We could think of Slack as a more convenient phone call, a digital medium for conversations similar to just picking up the phone, calling someone, and discussing the details. And, in most cases, we have a record of the discussion, like a more immediate email.
But communication via Slack is inherently time-based for collaborative discussion, so it usually is not appropriate to drop a highly technical, detailed spec in a channel. Discussion about the spec could happen there, but it's not the place to leave the spec itself.
I have seen some projects use channel "pins", where certain documents are pinned for reference. Of course, the UX there is limited and doesn’t offer a lot of space to pin a lot of things.
Notion
Notion provides a more editorial workflow. Within a workspace, pages can have outlines, calls to action, the ability to comment, and other collaborative features.
This is a good medium for the business-level users and stakeholders on the platform. But developers will not regularly interact here.
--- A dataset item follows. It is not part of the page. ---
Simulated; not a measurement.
{"formula": "Ba3Zn3(TeO6)(PO4)2", "space_group": "P321", "property": "Bader charges", "method": {"name": "r²SCAN, with Bader's analysis of the density", "program": "our DFT code", "known_error": "In our tests on over 100 crystals, our DFT code's and VASP's mean charges of an element differed by 0.01 e in the median, and by about 0.3 e at most, in perchlorates, where our DFT code's match a calculation with all the electrons."}, "notes": ["Sites are numbered by element in the order of the structure's list, and are given only where an element's atoms differ by 0.05 e or more.", "A Bader charge is not an oxidation state: in a salt it's usually smaller, and in an alloy it also counts how the atoms share the space.", "Our own script averages the atoms' charges, and gives any maximum of the density on a bond between two like atoms of a non-metal or metalloid to those atoms.", "The values leave out spin–orbit coupling.", "The remaining notes are on the crystal's structure and ground state.", "The gap in r²SCAN is typically 20 to 30% too narrow, by our tests."], "structure": {"cell": {"a": 8.485, "c": 5.296}, "sites": [["Ba", "3e", 0.438, 0, 0], ["Zn", "3f", 0.7656, 0, 0.5], ["P", "2d", "1/3", "2/3", 0.5351], ["Te", "1a", 0, 0, 0], ["O", "2d", "1/3", "2/3", 0.2464], ["O", "6g", 0.0983, 0.2164, 0.207], ["O", "6g", 0.188, 0.7072, 0.645]], "relaxed_in": "r²SCAN", "starting_structure": "a measured one from the Crystallography Open Database"}, "values": {"mean_charges_e": {"Ba": 1.67, "Zn": 1.36, "P": 3.86, "Te": 3.43, "O": -1.45}, "charges_of_unlike_sites_e": {"O1": -1.59, "O2": -1.29, "O3": -1.56}, "mean_basin_volumes_Å3": {"Ba": 24.5, "Zn": 10.3, "P": 2.9, "Te": 8.4, "O": 15.1}}, "ground_state": {"method": "r²SCAN", "program": "our DFT code", "energy_above_hull_meV_per_atom": 0, "magnetic_order": "none"}, "run_times": {"this_property": ["Our DFT code, r²SCAN single point with Bader charges (23 atoms, 144 k-points): 35 s on 4 vCPUs (AMD EPYC)."]}}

A lot of communication from the business side represents various levels of action readiness. Developers should not be expected to efficiently sort through which pages are ready for development, which ones require their attention/discussion, and which ought to be ignored for a time.
GitHub
That left us with GitHub, which, for developers on the project, should have been a quite natural place to see specs. There, the spec could be closely associated with the code that will eventually enact the algorithm.
Code reviewers can have all they need when reviewing pull requests to evaluate if the code changes sufficiently reflect the spec. Discussion posts can get all of the developers on the same page.
Each project should have one or two stakeholders who can be given access to some of the technical details. They can be added as outside collaborators in GitHub and provided access to the wiki and discussion posts.
Many tools can bring business and technical project personnel onto the same page, such as Confluence, or Dropbox Paper. In each of those platforms, though, the question will remain: “how do I get my target audience to interact naturally with the communication?”